After being dismissed in September 2017, the claimant (G) complained of harassment on the grounds of race by another employee (P). An investigation was carried out and P was found to have made discriminatory comments on a regular basis during G’s 11 months of employment. The employer’s latest equal opportunities policy and anti-bullying and harassment procedure dated from February 2016, and P had undergone bullying and harassment training under a predecessor policy in 2015. Following G’s complaint, P did undergo further training.
G brought a harassment claim and the employer sought to rely on the defence under section 109 of the Equality Act 2010: that is took “reasonable steps” to prevent P from committing discriminatory acts. The Tribunal rejected the defence, finding that the equality and diversity training was “stale and ineffective” and that a reasonable employer would have provided refresher training.
The EAT rejected the employer’s appeal and confirmed that it was unable to rely on the reasonable steps defence. It is not sufficient for an employer to merely show that there has been training; consideration has to be given to the extent to which such training is likely to be effective. Furthermore, if there are any steps that should reasonably have been taken to prevent harassment such as further training, the defence will fail even if that step would not have prevented the harassment that occurred.

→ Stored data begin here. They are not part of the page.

1. Cr3B2 (#127): DFT-r2SCAN volume per atom 9 A^3/atom
2. Mg2HgZn2Se5 (#119): r2SCAN+rVV10 r2SCAN Boltzmann-transport lattice thermal conductivity κ_l along the best-conducting direction at 300 K 3.14 W/(m K)
3. MgHgTe2 (R3m): r2SCAN+rVV10 volume per atom 34 A^3/atom
4. NbSe2I2 (#12): strained cells' levels (r2SCAN, without spin-orbit coupling) deformation potential constant for holes 0.8 eV
5. Ni4AlSi3 (#146): DFT-r2SCAN net spin moment 0.0 μ_B/atom
6. Tl2Ca3I8 (#12): the Bethe-Salpeter equation (on r2SCAN's bands) BSE-calculated electron–hole binding energy of the lowest-lying spin-singlet exciton 0.686 eV, E(S_1) − E(T_1) 349.1 meV, oscillator strength of the first bright exciton along its strongest polarization direction 3.85 per nm³, first bright exciton's total oscillator strength 1.28 per nm³, E(first non-dark singlet) − E(S_1) 0.000 meV, energy of the first bright exciton relative to the lowest singlet exciton 0.000 meV
7. ZrTi2Ga4 (I4/mmm): DFT-r2SCAN rigidity modulus 77 GPa, elastic modulus (E) 191 GPa
8. La5IrS4 (I4/mmm): DFT-r2SCAN rigidity modulus 39 GPa, elastic modulus (E) 102 GPa
9. TiTeSe (P3m1): r2SCAN+D4 bulk modulus B 30 GPa
10. stannite Cu2HgGeS4 (#121), (001) face: DFT-r2SCAN ionisation energy 5.1 eV
11. AlCrO3 (#148), temperature: 300: DFT-HSE06 fraction of the scattering of heat-carrying phonons arising from four-phonon (4ph) processes in an HSE06 Boltzmann transport calculation at 300 K 2.1 %, phonon mean free path at which the normalized cumulative κ_L reaches 0.5 (BTE with HSE06, T = 300 K) 74.4 nm
12. Zr3N4 (Pnma): DFT-r2SCAN calculated min. direct gap 0.20 eV [expt.: Zr3N4 (cubic (c-Zr3N4), I-43d): band gap 1.6 eV]
13. Ruddlesden–Popper Sr3Ti2O7 (I4/mmm): DD-r2SCANH with spin-orbit coupling DD-r2SCANH minimum direct gap minus fundamental gap 0.26 eV
14. CdGaON (#26): Boltzmann equation in r2SCAN (remark: without scattering by electrons) ratio of largest to smallest principal lattice thermal conductivity at 300 K from the phonon Boltzmann equation at the r²SCAN level 1.89, 300 K lattice thermal conductivity (LTC) in the lowest-κ direction from r2SCAN Boltzmann transport calculations 12.25 W/(m K), average κ_L at 300 K (BTE, r2SCAN) 17.77 W/(m K)
15. YScSe3 (#63): r2SCAN+rVV10 formation energy per atom -2.1 eV atom⁻¹
16. Cu2GeTe2Se (#44): the Boltzmann equation for a metal (on r2SCAN's electron-phonon coupling, with PBEsol's spin-orbit correction) electron MFP at 300 K (r²SCAN, incl. SOC correction if any) 10.8 nm, ρ_ph(300 K) from r2SCAN with any SOC correction 82.38 μΩ-cm, electrical resistivity of a square nanowire 8 nm wide at 300 K (r2SCAN, with any SOC correction) 106.1 μΩ-cm, Drude relaxation time at 300 K (r2SCAN, with any spin-orbit correction) 25.5 fs, r2SCAN electrical resistivity anisotropy ratio (max/min, including any SOC correction) 2.22, r2SCAN electron-phonon resistivity at 300 K in the lowest-resistivity direction, including any SOC correction 55.40 μΩ-cm
17. ilmenite-type MnSnO3 (R-3): r2SCAN+U largest local moment 4.21 μ_B, magnetization 0.00 T, energy gain of the FM state over the most stable alternative spin configuration -13 meV per magnetic atom
18. LiGeTe2 (#2), (100) face: DFT-r2SCAN surface formation energy 0.1 J/m2
19. TlSmTe2 (#166): r2SCANh (remark: 4f levels left out) calculated min. direct gap 2.07 eV, calculated band gap including spin-orbit coupling 1.16 eV
20. PdAsSe (P213): r2SCAN+rVV10 degree of current spin polarization (negative when minority-spin dominated) 0.00 %, root mean square Fermi velocity 4.16 10⁵ m/s, lowest plasma frequency ω_p along any direction 3.61 eV, ρλ figure of merit 17.3 10⁻¹⁶ Ω m², resistivity times electron mean free path along the axis where the product is smallest 17.3 10⁻¹⁶ Ω m², resistivity–mean free path product along the least favorable axis 17.3 10⁻¹⁶ Ω m²
21. Mg2HgTe3 (#9): HSEsol clamped-ion dielectric permittivity ε(∞) 6.40, lowest optical phonon frequency at Γ 26 cm^-1, ω_max(Γ) with LO–TO splitting 281 cm^-1
22. Ti4GaAl5 (P4/m), spin-orbit: if heavy: r2SCAN with the coupling to phonons Sommerfeld coefficient γ (r2SCAN, SOC-corrected where applicable) 17.26 mJ/(mol K²)
23. Cu2HgSnTe2Se2 (#5): r2SCAN+rVV10 calculated density 6.63 g/cm^3, energy above the lowest-energy combination of other phases 23 meV per atom, E_coh 3.09 eV atom⁻¹, electronic density of states at the Fermi level N(E_F) 0.01 per eV per atom
24. chalcopyrite MgSiAs2: DFT-r2SCAN electron DOS mass 0.36 m₀, hole density-of-states effective mass 0.41 m₀, minimum CB to CB+1 separation ΔE_min around the CBM 0.67 eV, electron effective mass in the lightest direction 0.34 m₀, m*_e along the heaviest axis 0.41 m₀, splitting between the spin-up and spin-down conduction band minima 0.00 eV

The EAT also pointed out that incidents of comments by P had been witnessed and reported to managers and other employees but not followed up. The employer was therefore aware that harassment was taking place but did not take action to prevent it. That was sufficient evidence for the Tribunal to conclude that, although less than two years old, the training was no longer effective.
This decision suggests that the existence of equality and diversity policies and procedures, and training, may not be sufficient to establish an “all reasonable steps” defence if they are not reviewed and updated on a regular basis and enforced in the workplace.